In Parts I through III, I’ve discussed the history of LEGO’s attempts to capture (or abandon) the imagination of girls and boys.  In this final installment, I discuss their newest effort to market to girls, LEGO Friends.

Several weeks before the first wave of LEGO Friends sets were available in U.S. retail stores, Bloomberg Businessweek ran a cover story that presented an in-depth look at TLG’s thought process in creating the sets. This was a very deliberate move on the part of TLG: it got their version of the story out there first (“four years of marketing research show this is what girls want”) and it made a bold statement about the LEGO brand (“like it or not, the minidoll is LEGO now”).
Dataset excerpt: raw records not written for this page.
# Properties predicted by machine learning for possibly hypothetical materials

We ran ML-r2SCAN on the neutral point defect Va(B) in Zr₄Fe₉Ge₆BC₂ (space group Cmcm, orthorhombic) (boron-rich environment) and found that its defect formation energy is 1.47 eV.

We ran ML-r2SCAN on the neutral point defect Va(Cd) in MgCdSn₂P₄ (space group I-4, tetragonal) (cadmium-rich environment) and found that its defect formation energy is 3.39 eV.

We ran ML-r2SCAN on the neutral point defect Va(Rh) in LaRh₃ (space group Pm-3m, cubic) (rhodium-rich environment) and found that its defect formation energy is 0.58 eV.

When the neutral point defect Va(Te) in CsMg₄SbTe₃ (space group P-3m1, trigonal) (tellurium-rich environment) is calculated with ML-r2SCAN, the defect formation energy is 3.93 eV.

We ran ML-r2SCAN on a neutral Gd vacancy in GdRe4In2 (space group Pnnm) (Gd-rich) and found that its defect formation energy is 3.92 eV.

When the neutral point defect Va(Ni) in SiNi₄Te₇Au₃ (space group P2/c, monoclinic) (nickel-rich environment) is calculated with ML-r²SCAN+rVV10, the defect formation energy is 0.59 eV.

We ran ML-r2SCAN on a neutral O vacancy in Sr5Nb3O12 (space group P-62m) (O-rich) and found that its defect formation energy is 5.75 eV.

When a neutral Bi vacancy in K4Ba4Bi4HfTi3O24 (space group I-42m) (Bi-rich) is calculated with ML-r2SCAN, the defect formation energy is 8.02 eV.

We ran ML-r2SCAN on the neutral point defect Va(N) in Y₂MoN₄ (space group Pnma, orthorhombic) (nitrogen-rich environment) and found that its defect formation energy is 3.09 eV.

When the neutral point defect Va(N) in CdCr₃₂Zn₃N₃₆ (space group P3m1, trigonal) (nitrogen-rich environment) is calculated with ML-r2SCAN, the defect formation energy is 0.39 eV.

When the neutral point defect Va(Zr) in Zr₄₈Al₇GaSi₁₄Ge₂ (space group P4/mmm, tetragonal) (zirconium-rich environment) is calculated with ML-r2SCAN, the defect formation energy is 0.39 eV.

We ran ML-r2SCAN on the neutral point defect Va(Si) in MnCoSi₃ (space group Pbcn, orthorhombic) (silicon-rich environment) and found that its defect formation energy is 2.05 eV.

When the neutral point defect Va(Ir) in Ti₃VIr₄ (space group R-3m, rhombohedral) (iridium-rich environment) is calculated with ML-r2SCAN, the defect formation energy is 2.04 eV.

When the neutral point defect Va(As) in CrAs₄ (space group Cm, monoclinic) (arsenic-rich environment) is calculated with ML-r2SCAN, the defect formation energy is 1.26 eV.

When the neutral point defect Va(In) in NaSc₄In₄Au (space group P31m, trigonal) (indium-rich environment) is calculated with ML-r2SCAN, the defect formation energy is 1.68 eV.

When the neutral point defect Va(Mn) in Sm₂Mn₂O₅ (space group C2/c, monoclinic) (manganese-rich environment) is calculated with ML-r²SCAN+U, the defect formation energy is 2.21 eV.

When the neutral point defect Va(O) in HfTiMnO₅ (space group P6₃/mmc, hexagonal) (oxygen-rich environment) is calculated with ML-r²SCAN+U, the defect formation energy is 5.67 eV.

When the neutral point defect Va(Cu) in TiInCu₃S₄ (space group Cmcm, orthorhombic) (copper-rich environment) is calculated with ML-r2SCAN, the defect formation energy is 0.53 eV.

When the neutral point defect Va(S) in LiSr₄AsTe₂S (space group P6₃/mmc, hexagonal) (sulfur-rich environment) is calculated with ML-r²SCAN+rVV10, the defect formation energy is 5.51 eV.

When the neutral point defect Va(Ge) in Pr₂Zn₆Ge₃ (space group P-62m, hexagonal) (germanium-rich environment) is calculated with ML-r2SCAN, the defect formation energy is 2.06 eV.

We ran ML-r2SCAN on the neutral point defect Va(Ti) in AuTi₃ (space group Pm-3m, cubic) (titanium-rich environment) and found that its defect formation energy is 2.15 eV.

We ran ML-r2SCAN on a neutral Al vacancy in AlSiSb3 (space group Pnma) (Al-rich) and found that its defect formation energy is 1.60 eV.

When the neutral point defect Va(Zn) in ZnAl₇ (space group Fm-3m, cubic) (zinc-rich environment) is calculated with ML-r2SCAN, the defect formation energy is 0.41 eV.

We ran ML-r2SCAN on the neutral point defect Va(C) in VTaC₂ (space group R-3m, rhombohedral) (carbon-rich environment) and found that its defect formation energy is 0.00 eV.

This move implies that they foresaw the backlash this line would inspire and hoped to mitigate it. The article portrays TLG sympathetically, as a company that wants to help girls build important skills and is trying to figure the most effective way to reach them. This idea is echoed in TLG’s official press release responding to the controversy. To a certain degree, this maneuver has been successful on TLG’s part. I have seen plenty of people point to the quote about “four years of marketing research” to dismiss the arguments that LEGO Friends perpetuates harmful gender stereotypes. But the attempt to integrate the minidoll into the LEGO brand is ultimately doomed.
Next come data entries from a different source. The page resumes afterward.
Q: What does ML-r²SCAN+rVV10 with HSE06 band edges give for I4/mcm Zr2Ni(101) on I4/mmm K2MgH4(001), fit 2 (remark: this method failed a lab check)?
A: The electron barrier is 1.0 eV.

Q: What does ML-r²SCAN with HSE06's shift give for a-Si₅Sb₅₅S₄₀ (at.%) (remark: a learned potential made the glass; this method failed a lab check)?
A: The estimated Tauc gap is 0.6 eV.

Q: What does ML-HSE06 + SOC give for the InAlP (In fraction 0.125)/Ge heterojunction on a (110) Ge substrate (remark: this method failed a lab check)?
A: The hole barrier from the first layer into the second is -1.5 eV.

Task: estimate the ML-DFT (r2SCAN) result for a dilute Zn solute in W (space group Im-3m).
Answer: heat of solution from its element 1.2 eV

Q: What does ML-r²SCAN+U give for V₂Sb(PO₄)₃ (space group C2/c, #15)?
A: The bulk modulus is 102 GPa.

Q: What does ML-DFT (r2SCAN) give for a dilute Al dopant in Ta (elemental tantalum) (space group Im3̄m, #229)?
A: The heat of solution from its element is -0.4 eV.

Q: What does ML-DFT (r2SCAN) give for YNiIrAs₂ (space group P4/nmm, #129)?
A: The plasma frequency is 3.7 eV.

Q: What does an ML model of the study of adsorption in HSE06+D4 (starting from r²SCAN+rVV10's structures) give for the ordered RbBaSb₀.₅P₀.₅ (101̄5) surface (space group P6̄m2, #187)?
A: The adsorption energy of O by HSE06+D4 is -0.5 eV.

Task: estimate the ML model of the study of adsorption in HSE06+D4 (starting from r²SCAN's structures) result for the Cd₆In₃CuAg₄S₁₃ (101) surface (space group I4̄2m, #121).
Answer: adsorption energy of CO by HSE06+D4 -0.6 eV

Task: estimate the ML-r²SCAN+rVV10 with HSE06 band edges result for Sn(101)/single-layer WSSe (S side down) (remark: this method failed a lab check).
Answer: electron barrier 0.5 eV

Task: estimate the ML-r²SCAN+rVV10 with HSE06 band edges result for the tetragonal FeNi(100)/cubic ZrO₂(111) interface (remark: this method failed a lab check).
Answer: electron barrier 1.2 eV

Q: What does ML-DFT (r2SCAN) give for SrCrO₄ (strontium chromate(VI)) (space group P31c, #159)?
A: The electronic permittivity by r2SCAN is 3.3.

Task: estimate the ML-r²SCAN+rVV10 result for orthorhombic CoB(110) on a cubic PbS(110) substrate (remark: this method failed a lab check).
Answer: work of separation 1.7 J/m²

Q: What does ML-r²SCAN with HSE06's shift give for amorphous Si85Na15 oxynitride with 32% N (remark: a learned potential made the glass; this method failed a lab check)?
A: The estimated Tauc gap is 5.4 eV.

Task: estimate the ML-HSE06 + SOC result for the In₀.₅₆₂₅Al₀.₃₁₂₅Ga₀.₁₂₅As/Al₀.₅Ga₀.₅As₀.₇₅P₀.₂₅ heterojunction on a (001) GaP substrate (remark: this method failed a lab check).
Answer: electron barrier from the first layer into the second 0.3 eV

Task: estimate the ML-hybrid DFT (HSE06) result for Zr₂PbO₆ (space group C2, #5).
Answer: static dielectric constant 24

Task: estimate the ML model of a dielectric-dependent hybrid + SOC result for the SrHf₀.₇₅Sn₀.₂₅O₃/Ba₀.₅Pb₀.₅Zr₀.₇₅Ge₀.₂₅O₃ heterojunction on a (001) SrHfO₃ substrate (remark: this method failed a lab check).
Answer: hole barrier from the first layer into the second -1.0 eV

Task: estimate the ML-DFT (r2SCAN) result for the crystalline Cd₃Nb/amorphous HfSiO₄ interface (remark: a learned potential made the glass; this method failed a lab check).
Answer: effective work function 4.1 eV

Q: What does ML-r²SCAN with HSE06 band edges give for a ScPd/InAlP₂(110) Schottky contact (remark: this method failed a lab check)?
A: The electron barrier is 0.9 eV.

Task: estimate the ML-DFT (r2SCAN) result for Ho₄CuCd (space group R3m, #160).
Answer: shear modulus 26 GPa

Task: estimate the ML-r²SCAN+rVV10 result for K₃AgAu₄I₆Br₂F₂₄ (space group P1̄, #2).
Answer: estimated band gap 1.3 eV

Task: estimate the ML-r²SCAN+rVV10 result for Nb₂CS₂/single-layer ZrSe₂.
Answer: unrelaxed work of separation 0.3 J/m²

Q: What does ML-r²SCAN+rVV10 give for amorphous Zn95Ta5 oxide (remark: a learned potential made the glass)?
A: The density is 5.8 g/cm³.

Q: What does ML-r²SCAN+rVV10 give for KCaSb (space group P4/nmm, #129)?
A: The hole mass is 4 m_e.

Q: What does ML-HSE06 + SOC give for the AlPSb (Sb fraction 0.125)/GaP heterojunction on a (110) Ge substrate (remark: this method failed a lab check)?
A: The hole barrier from the first layer into the second is -0.2 eV.

Q: What does ML-DFT (r2SCAN) give for Mn on amorphous ZrO2 (remark: a learned potential made the glass; this method failed a lab check)?
A: The effective work function is 4.2 eV.

Task: estimate the ML-RPBE result for the LiBa₃N (101̄0) surface (space group P6₃/mmc, #194).
Answer: adsorption energy of N by RPBE -0.4 eV

Q: What does ML-r²SCAN, quasi-harmonic to first order give for YRh₆B₄ (space group P6/mmm, #191)?
A: The mean linear thermal expansion at 300 K by r2SCAN is 7 10⁻⁶/K.

Q: What does ML-r²SCAN+rVV10 give for RuAl(110)/single-layer BiOI?
A: The unrelaxed work of separation is 0.7 J/m².

Q: What does ML-r²SCAN+rVV10 with HSE06 band edges give for P63mc AlN(11-20) on Pnma ZnAl2O4(101)?
A: The valence offset (film less substrate) is 1.2 eV.

Task: estimate the ML-r²SCAN+rVV10 result for the KScTe₂ (011̄8) surface (space group R3̄m, #166).
Answer: ionization energy 4.6 eV

Task: estimate the ML-r²SCAN+rVV10 result for a-Si₀.₇₃B₀.₂₇O₁.₇N₀.₁₁ (remark: a learned potential made the glass).
Answer: density 2.1 g/cm³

In many ways, LEGO Friends is an improvement over the previous “girls only” themes. Even more so than Paradisa, for example, LEGO Friends has a building experience that is on par with other currently available LEGO sets (mostly City and Castle, as the action themes use more complex techniques.)
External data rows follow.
# Machine-learning estimates for materials that may not exist (not calculations)

Q: What does ML-r2SCAN meta-GGA give for the (001) CoPd4Pt5 surface (No. 123)?
A: The surface energy per unit area is 1.8 J m⁻².

Task: estimate the ML-r²SCAN with HSE06's shift result for a-W17.1Zr15.2O40N27.8 (remark: a learned potential made the glass; this method failed a lab check).
Answer: estimated Tauc gap energy ET 3.0 eV

Q: What does ML-GGA-PBEsol give for the (001) surface of Ag5InSn (P4/mmm)?
A: The surface energy per unit area is 0.8 J m⁻².

Task: estimate the ML-HSE06 hybrid DFT result for a-Si20.5Y17Ta1.2O44.7N16.5 (remark: a learned potential made the glass).
Answer: estimated electronic gap counting tail states 4.4 eV

Task: estimate the ML-r2SCAN meta-GGA result for Pd2Au7 (No. 166).
Answer: bulk elastic modulus 160 GPa

Task: estimate the ML-HSE06 hybrid DFT result for Tl2TiOS2 (P21/c).
Answer: estimated bandgap 2.4 eV

Q: What does ML-r²SCAN+rVV10 give for gallium-tin-antimony amorphous alloy (53 at.% Ga, 22 at.% Sn and 25 at.% Sb) (remark: a learned potential made the glass)?
A: The tensile modulus is 53 GPa.

Task: estimate the ML-r2SCAN meta-GGA result for the (100) CuBa2GaS4 surface (No. 36).
Answer: surface energy per unit area 0.6 J m⁻²

Q: What does ML-r2SCAN meta-GGA give for Tl2Bi2O(PO4)2 (No. 2)?
A: The effective mass of holes is 3 mₑ.

Task: estimate the ML model of an optimally tuned hybrid with spin-orbit coupling result for Sr4Li2SiTeSe3 (I212121).
Answer: estimated bandgap 2.0 eV

Task: estimate the ML-r²SCAN with HSE06 band edges result for Al vacancy in SrAlSiO4F (C2/c) (remark: further charges may be stable).
Answer: ε(0/+1) − Ev 0.9 eV

Task: estimate the ML-GGA-PBEsol result for the (221) surface of ZrPt (Pm-3m).
Answer: work function 3.7 eV

Task: estimate the ML-r²SCAN+rVV10 result for La6As3P2Se (No. 12).
Answer: enthalpy of formation -1.9 eV per atom

Q: What does ML-HSE06 hybrid DFT give for Y2Ge2O7 (yttrium digermanate) (No. 11)?
A: The high-frequency dielectric constant is 3.2.

Task: estimate the ML-r²SCAN+rVV10 with HSE06 band edges result for P4/ncc Sr3SiO5(101) on Cmc21 BaMgF4(010).
Answer: valence band discontinuity ΔEv (positive if higher in the film) 4.1 eV

Task: estimate the ML-r²SCAN+rVV10 result for ScOCl (Cmc21).
Answer: estimated bandgap 4.6 eV

Task: estimate the ML-r2SCAN meta-GGA result for a-Si27.7Al9.4Y1.9O38.4N22.6 (remark: a learned potential made the glass).
Answer: ΔE_form -2.2 eV per atom

Q: What does ML-r2SCAN meta-GGA give for Sr2CoIrSi2 (No. 115)?
A: The αV/3 at 300 K is 12 ppm/°C.

Task: estimate the ML-r²SCAN with HSE06 band edges result for V(Au) in Sr4AgAuO6 (No. 63) (remark: further charges may be stable).
Answer: ε(0/+1) − Ev 0.6 eV

Task: estimate the ML-r²SCAN+rVV10 with HSE06 band edges result for H(i) in Y2MgSe4 (No. 227) (in the growth that favours it most) (remark: further charges may be stable).
Answer: defect formation energy E^f for a mid-gap Fermi level 1.5 eV

Q: What does ML-HSE06 hybrid DFT give for a (31-1)-oriented surface of SrC2 (strontium acetylide) (No. 15) (from the bulk band edges)?
A: The valence band maximum below the vacuum level is 5.8 eV.

Task: estimate the ML-r²SCAN+rVV10 with HSE06 band edges result for a rhombohedral Sb (01-15)/tetragonal CuGaS2 (110) Schottky contact (remark: this method failed a lab check).
Answer: electron injection barrier 1.2 eV

Q: What does ML-r²SCAN+rVV10 give for BaPtBiAs (No. 63)?
A: The enthalpy of formation is -0.9 eV per atom.

Q: What does ML-r²SCAN+rVV10 give for amorphous antimony-tellurium-selenium (36 at.% Sb, 29 at.% Te and 35 at.% Se) (remark: a learned potential made the glass)?
A: The per-atom formation energy is -0.1 eV per atom.

Task: estimate the ML-HSE06 hybrid DFT result for Ca2As2O7 (dicalcium diarsenate) (No. 12).
Answer: total (electronic + ionic) dielectric constant 8

Q: What does ML-r²SCAN+rVV10 give for ZnHfP2 (No. 33)?
A: The bulk elastic modulus is 86 GPa.

Q: What does ML-r²SCAN+rVV10 give for the hexagonal Cr2AlC (0001)/ZnPt (110) [P4/mmm] interface (remark: this method failed a lab check)?
A: The work per unit area to separate the interface into two free surfaces is 4.4 J m⁻².

Task: estimate the ML-r2SCAN meta-GGA result for Ca2YAgTe4 (P2/m).
Answer: high-frequency dielectric constant 7.8

Q: What does ML-r2SCAN meta-GGA give for Cs5Ge3 (No. 38)?
A: The αV/3 at 300 K is 29 ppm/°C.

Q: What does ML-r2SCAN meta-GGA give for amorphous In77Ge16N7 oxide (remark: a learned potential made the glass)?
A: The static k value is 15.

Q: What does ML-HSE06 hybrid DFT give for Cs2Li3GaS4 (Ibam)?
A: The high-frequency dielectric constant is 3.7.

Q: What does ML-HSE06 + spin-orbit coupling give for AlP/Al0.5Ga0.5As0.125P0.875 on Al0.125Ga0.875P(001) (remark: this method failed a lab check)?
A: The conduction band discontinuity ΔEc (positive if higher in the second layer) is 0.3 eV.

The interests/occupations of the female characters are just a little bit broader than previous lines. While Andrea and Emma have clear predecessors from Belville, Olivia the inventor, Sophie the Veterinarian, and Stephanie the farmer/pastry chef (?) broaden the range of possible careers just a little bit.

Despite the presence of a beauty salon and a fashion designer, the clothing options in Heartlake City are also very limited. There is only one pair of full length pants available and threes shirts with sleeves, everyone else has skirts or capri pants with tangtops and sleeveless blouses. Olivia will have to raid her dad’s wardrobe if she wants to make her laboratory OSHA compliant.

The minidolls may be the biggest barrier to efforts to use LEGO Friends as a gateway to the rest of the LEGO product.  In addition to being sexified and out-of-proportion to the classic minifig, their articulation makes them simply less interesting than the classic LEGO person.  The classic minifig has 7 points of articulation (8 if you count the hairpiece’s ability to move rotate independently of the head) whereas the minidoll only has 4 points (5 with the hair.) Minidolls can’t rotate their hands (which limits the ability to accurately pose accessories) or move their legs independently (which prevents them from being posed in active positions like running, they can only sit, stand or bend over).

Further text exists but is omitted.